Many other concert band works fill the Friday and Saturday concerts. The Philharmonic and Symphony Orchestras are featured on Sunday’s Showcase.
Friday Highlights: The Symphonic Band, conducted by Max Jones, will augment Bryant’s musical moods with several colorful pieces. Ron Nelson, composer of “Aspen Jubilee, says it was inspired by the “stupendous beauty of the Rockies, the blinding sunlight on snow-covered peaks; and the frontier spirit of old Aspen with its brash, funny dynamism.” From the movie “Rocky,” the band will perform “Fanfare for Rocky,” music that made composer Bill Conti an instant celebrity when the low-budget became a megahit. Gephart’s Wind Ensemble will also perform two descriptive pieces, “Easter Monday on the White House Lawn” by John Philip Sousa and “Undertow” by John Mackey.

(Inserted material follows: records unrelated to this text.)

DFT results

- orthorhombic SnZrS<sub>3</sub> [Pnma, No. 62]: rev-vdW-DF2 lattice constant a 9.251 angstrom, lattice parameter b 3.730 angstrom, c lattice constant 13.782 angstrom; vs experimental value: a = 9.188, b = 3.717, c = 13.839 Å (diffraction, on the paper's own axes)
- monoclinic Ga2S3 [Cc]: rVV10 enthalpy of formation -0.70 eV per atom; vs experimental value: formation enthalpy -516.3 kJ/mol, or -1.07 eV/atom (298 K)
- CoF2 [P42/mnm]: optB88-vdW enthalpy of formation -1.91 eV per atom; vs experimental value: formation enthalpy -159 kcal/mol (single crystal, 298 K)
- stannite ZnCu<sub>2</sub>GeSe<sub>4</sub> [I-42m, No. 121]: BEEF-vdW enthalpy of formation -0.36 eV per atom
- hcp Tm: RPBE elastic tensor component C<sub>33</sub> 84.9 GPa, elastic tensor component C<sub>44</sub> 27.8 GPa, elastic tensor component C<sub>66</sub> 27.8 GPa; vs experimental value: C33 81.5 GPa (ultrasonic velocities at room temperature), C44 28.2 GPa (ultrasonic velocities at room temperature)
- cubic HgTe [F-43m, No. 216]: rVV10 average volume per atom 37.2 Å³/atom; vs experimental value: volume 34.01 Å³/atom (diffraction)
- rhombohedral CoCO<sub>3</sub> [R-3c, No. 167]: PBE0 bulk elastic modulus 129 GPa; vs experimental value: bulk modulus 125 GPa
- cubic Al [Fm-3m, No. 225]: PBE+D3 bulk elastic modulus 88 GPa; vs experimental value: bulk modulus 76.9 GPa (face-centred cubic, literature experiment)
- gamma-PbCsI<sub>3</sub> [Pnma, No. 62]: revPBE average volume per atom 53.7 Å³/atom; vs experimental value: volume 44.51 Å³/atom (295 K, diffraction)
- orthorhombic MgNaF<sub>3</sub> [Pnma, No. 62]: vdW-DF-cx calculated energy gap 7.05 eV
- orthorhombic Cs<sub>2</sub>SO<sub>4</sub> [Pnma, No. 62]: rVV10 calculated smallest valence-to-conduction band separation at the same k-point 5.09 eV
- orthorhombic RbYTe<sub>2</sub>O<sub>6</sub> [Pnma, No. 62], structure from r2SCAN relaxation: DD-RSH-CAM with spin-orbit coupling calculated smallest valence-to-conduction band separation at the same k-point 5.76 eV
- claudetite (As<sub>2</sub>O<sub>3</sub>): PET-MAD (a learned potential that was trained on r2SCAN), at its own relaxed structure and not DFT's average volume per atom 16.3 Å³/atom; vs experimental value: volume 15.41 Å³/atom (diffraction)
- cubic Be<sub>2</sub>C [Fm-3m, No. 225]: HSEsol enthalpy of formation -0.31 eV per atom; vs experimental value: formation enthalpy -117.15 kJ/mol (298.15 K)
- alpha-NbO<sub>2</sub> [I4<sub>1</sub>/a, No. 88]: BEEF-vdW longitudinal acoustic velocity (v<sub>L</sub>) 7.35 km s⁻¹, transverse acoustic velocity 3.77 km s⁻¹, T<sub>Debye</sub> 546 K; vs experimental value: longitudinal speed of sound 7.832 km/s (tetragonal, 296 K, Hill average from single-crystal constants, ultrasonic pulse), transverse speed of sound 4.069 km/s (tetragonal, 298 K, Hill average from single-crystal constants, ultrasonic pulse), Debye temperature 597 K (from elastic constants, from low-temperature ultrasonic elastic constants)
- Bi2Hg3S2Cl8 [C2/m]: r2SCAN meta-GGA average volume per atom 27.4 Å³/atom; vs experimental value: volume 26.40 Å³/atom (293 K, diffraction)
- spinel Cr<sub>2</sub>MnS<sub>4</sub> [Fd-3m, No. 227]: AM05 magnetic moment 0.14 μB per atom; vs experimental value: net moment 0.176 μB/atom (roughly, in a non-collinear structure of the Yafet–Kittel type, at 1.8 K, by SQUID magnetometry, on a single crystal)
- orthorhombic EuLiPSe<sub>4</sub> [Ama2, No. 40]: r2SCANh calculated smallest valence-to-conduction band separation at the same k-point 1.01 eV; vs experimental value: band gap 2.0 eV
- cubic Laves phase Cr<sub>2</sub>Nb: optB86b-vdW magnetic moment 0.00 μB per atom
- tetragonal Mn<sub>2</sub>BaP<sub>2</sub> [I4/mmm, No. 139]: r2SCAN meta-GGA longitudinal acoustic velocity (v<sub>L</sub>) 4.65 km s⁻¹, transverse acoustic velocity 2.75 km s⁻¹, T<sub>Debye</sub> 324 K; vs experimental value: Debye temperature 348 K (ThCr2Si2-type tetragonal, single crystal, calorimetric, low-temperature heat capacity)
- tetragonal CaC<sub>2</sub> [I4/mmm, No. 139]: revPBE calculated energy gap 1.56 eV
- monoclinic Na<sub>2</sub>Zn<sub>3</sub>Se<sub>4</sub>O<sub>12</sub> [C2/c, No. 15], structure from r2SCAN relaxation: DD-RSH-CAM with spin-orbit coupling calculated smallest valence-to-conduction band separation at the same k-point 7.18 eV
- rock-salt PbTe: r2SCAN+D3 TO phonon frequency at Γ 32.0 cm^-1; vs experimental value: zone-centre TO phonon 32 cm⁻¹
- tetragonal In<sub>3</sub>Ru [P4<sub>2</sub>/mnm, No. 136]: DFT (PBEsol) average volume per atom 22.1 Å³/atom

Saturday Highlights: Varsity Band, directed by Ishbah Cox, kicks off the evening with the Bryant work “Bloom” and several dance pieces. Erik Morales “Urban Dances” draws from elements of today’s popular music and features a large battery of percussion. “Buffalo Dances” by Robert W. Smith, honors the natural beauty and the Native-American heritage of Buffalo, MN, which commissioned the work. The composer says that if one listens carefully, the sound of snorting buffalo can be heard amid the festive atmosphere that precedes the concluding fanfare.
Collegiate Band, under the baton of Pamela Nave, performs Bryant’s “Meta March.” Their set also features Samuel Hazo’s “Ride.” Hazo wrote Ride for his good friend Jack Stamp, Director of Bands at Indiana University of Pennsylvania. It describes the composer’s experience following Stamp to his home, which turned out to be a wild ride down country roads.

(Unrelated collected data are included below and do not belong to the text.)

HSE06@PBE gives NbS₂Cl₂ (C2/m, no. 12) a calculated smallest direct gap of 2.218 eV.
HSE06@PBE predicts that the (010) surface of HfZrSe4 (P21/m) (4.0 Å film) has a calculated smallest direct gap of 2.695 eV.
HSEsol predicts that a (001)-oriented surface of MgHfTiO₅ (C2/m, no. 12) (10.1 Å thin film) has a calculated smallest direct gap of 3.559 eV.
HSE06@PBE predicts that a (001)-oriented surface of zinc tin trioxide (ZnSnO₃) (C2/m, no. 12) (5.9 Å thin film) has a calculated smallest direct gap of 3.660 eV. In the lab, bulk ZnSnO3 (R-3) shows an optical gap of 3.7 eV (at an unstated temperature, by optical absorption).
HSEsol predicts that bismuth selenide iodide (BiSeI) (Pnma, no. 62) has a calculated smallest direct gap of 2.207 eV. Experiment gives BiSeI (Pnma) a smallest direct gap of 1.39 eV (film, room-temperature photoluminescence peak).
PBEsol gives a (010)-oriented surface of InGaPAs (Pm, no. 6) (18.3 Å thin film) a calculated smallest direct gap of 0.909 eV.
HSE06@PBE predicts that a (11-20)-oriented surface of zinc silicon nitride (ZnSiN₂) (R3m, no. 160) (6.1 Å thin film) has a calculated smallest direct gap of 2.736 eV.
HSE06@PBE predicts that a nanosheet of Bi₂Sb₂Se₃Te₃ (Cm, no. 8) (layer number N = 1) has a calculated smallest direct gap of 1.501 eV.
HSE06@PBE gives a (110)-oriented surface of cubic boron monoarsenide (20.4 Å thin film) a calculated smallest direct gap of 2.263 eV. Measurements on bulk BAs (F-43m) find a smallest direct gap of 4.12 eV (298 K, ellipsometry).
LDA predicts that a (11-20)-oriented surface of GaAlAsSb (R3m, no. 160) (8.4 Å thin film) has a calculated smallest direct gap of 1.096 eV.
HSE06@PBE predicts that a sheet of BiSbSeTe2 (C2/m) (1 layer) has a calculated smallest direct gap of 1.456 eV.
LDA gives a (001)-oriented surface of SrCaSi (Pnma, no. 62) (9.1 Å thin film) a calculated smallest direct gap of 0.248 eV.
PBE0@PBE predicts that a (010)-oriented surface of GaAl₃As₃Sb (Cm, no. 8) (10.2 Å thin film) has a calculated smallest direct gap of 2.198 eV.
AM05 gives a (10-10)-oriented surface of MgZnSe₂ (P6₃mc, no. 186) (10.8 Å thin film) a calculated smallest direct gap of 1.864 eV.
PBE+D3(BJ) gives a (100)-oriented surface of BiSbSe₃ (Pnma, no. 62) (11.6 Å thin film) a calculated smallest direct gap of 1.083 eV.
PBE predicts that the (100) surface of La4N2S3 (Pnnm) (10.2 Å film) (remark: doubtful: the cells may differ in a second way, such as a distortion that only some of them made, so their differences needn't come from the stated change) has a calculated smallest direct gap of 1.368 eV.
PBE+D3(BJ) predicts that a (11-20)-oriented surface of In₃Ga₂P₂As₃ (R3m, no. 160) (8.4 Å thin film) has a calculated smallest direct gap of 1.218 eV.
PBE0 predicts that Cd3Hg2S4Se (R3m) has a calculated smallest direct gap of 1.539 eV.
HSE06@PBE predicts that a (001)-oriented surface of pyrite-type HAlO₂ (7.1 Å thin film) has a calculated smallest direct gap of 5.778 eV.
PBE gives a (110)-oriented surface of zinc-blende scandium(III) nitride (6.8 Å thin film) a calculated smallest direct gap of 1.721 eV. Experimentally, bulk ScN (rock-salt, Fm-3m) has a smallest direct gap of 2.1 eV.
HSE06@PBE gives the (11-20) surface of InAlN2 (R3m) (5.0 Å film) a calculated smallest direct gap of 1.708 eV. In experiments on Al0.5In0.5N (alloy, wurtzite, P63mc), the optical gap is 2.56 eV (film, sputtered on sapphire, degenerate n-type 10^20-10^21 cm-3, Burstein-Moss shifted).
LDA predicts that a (0001)-oriented surface of layered hexagonal aluminium nitride (P6₃/mmc, no. 194) (6.3 Å thin film) has a calculated smallest direct gap of 3.797 eV. Measurements on AlN (F-43m) find a smallest direct gap of 5.93 eV (film, spectroscopic ellipsometry).
LDA gives a sheet of 1T-SnSe2 (P-3m1) (3 layers) a calculated smallest direct gap of 0.793 eV. When bulk SnSe2 (P-3m1) is measured, the smallest direct gap is 1.62 eV (optical measurement).
HSE06@PBE gives a (11-20) film of CdZn3S4 (about 8 Å thick (on the ordered crystal's own axes), with Te for the outermost S) a calculated smallest direct gap of 3.198 eV.
PBEsol+D3 gives the (11-20) surface of In2AlP3 (P3m1) (8.2 Å film) a calculated smallest direct gap of 1.611 eV.
HSE03 gives a (110)-oriented surface of trilithium arsenide (Li₃As) (Fm-3m, no. 225) (19.5 Å thin film) a calculated smallest direct gap of 1.639 eV.
PBE gives ilmenite-type zinc metatitanate (R-3, no. 148) a calculated smallest direct gap of 3.101 eV. Measurements on it find a band gap of 3.1 eV.
PBEsol predicts that a (11-20)-oriented surface of GaAlO₃ (R3c, no. 161) (7.3 Å thin film) has a calculated smallest direct gap of 2.258 eV. As measured, GaAlO3 (alloy, R-3c) has a band gap of 6.45 eV (film, XPS energy-loss onset).
LDA predicts that NbNO (I4₁md, no. 109) has a calculated smallest direct gap of 1.432 eV. Measurements on NbNO (P21/c) find a band gap of 2.1 eV (film).
PBE gives a (110)-oriented surface of gallium(III) antimonide (GaSb) (8.6 Å thin film) a calculated smallest direct gap of 1.115 eV. In the lab, bulk GaSb (zinc blende, F-43m) shows a band gap of 0.73 eV (300 K, direct).
GLLB-SC gives a nanosheet of WSeTe (P-3m1, no. 164) (layer number N = 1) a calculated smallest direct gap of 1.881 eV.
PBE+D3(BJ) predicts that WMoTe4 (Cm) has a calculated smallest direct gap of 0.960 eV.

The Purdue Concert Band, under Cox, presents Bryant’s “Dusk” and also features Norman Dello Joio’s “Scenes from ‘The Louvre.” Each of its five movements is based on themes by Renaissance composers. The music, written from an NBC-TV documentary, won an Emmy Award for Dello Joio in 1965. The band also performs Brian Balmages “Elements.” The first movement, “Air,” has a minimalist quality; the second, “Water,” is impressionistic; “Earth is light and playful while the final movement, “Fire,” is aggressive and relentless.
Sunday Highlights: An Aaron Copland piece, “Down a Country Lane,” performed by the Purdue Symphony Orchestra under Andrew King, opens the concert. Howard Hanson’s “Symphony No. 2” or “Romantic Symphony” is also featured.
Copland’s “Down and Country Lane” and the “Outdoor Overture,” performed by the Philharmonic Orchestra, represent the composer’s participation is a campaign called “American Music for American Youth.” It focused on optimistic compositions that would not only appeal to young people but could also be played by them. The Philharmonic also performs another Copland tune, “Saturday Night Waltz” from “Rodeo.”
Their featured piece is William Grant Still’s “Symphony No. 1” or “Afro American Symphony.” In 1931, the work became the first symphony by an African-American composer to be performed by a major symphony orchestra. Praised as a work of great originality, the Afro-American Symphony does borrow musical motifs; for example the use of a prominent Blues idiom in the first movement, quoting Gershwin’s “I Got Rhythm” in the scherzo, and repeatedly sounding a distinctive motive from Dvorak’s “New World Symphony” near the end of the hymn-based finale.
Works by American composers, including these works by Still and Copland, will be featured on summer 2011 concerts that are part of the orchestra’s trip to Europe.
The concert is sponsored by Purdue Bands & Orchestras.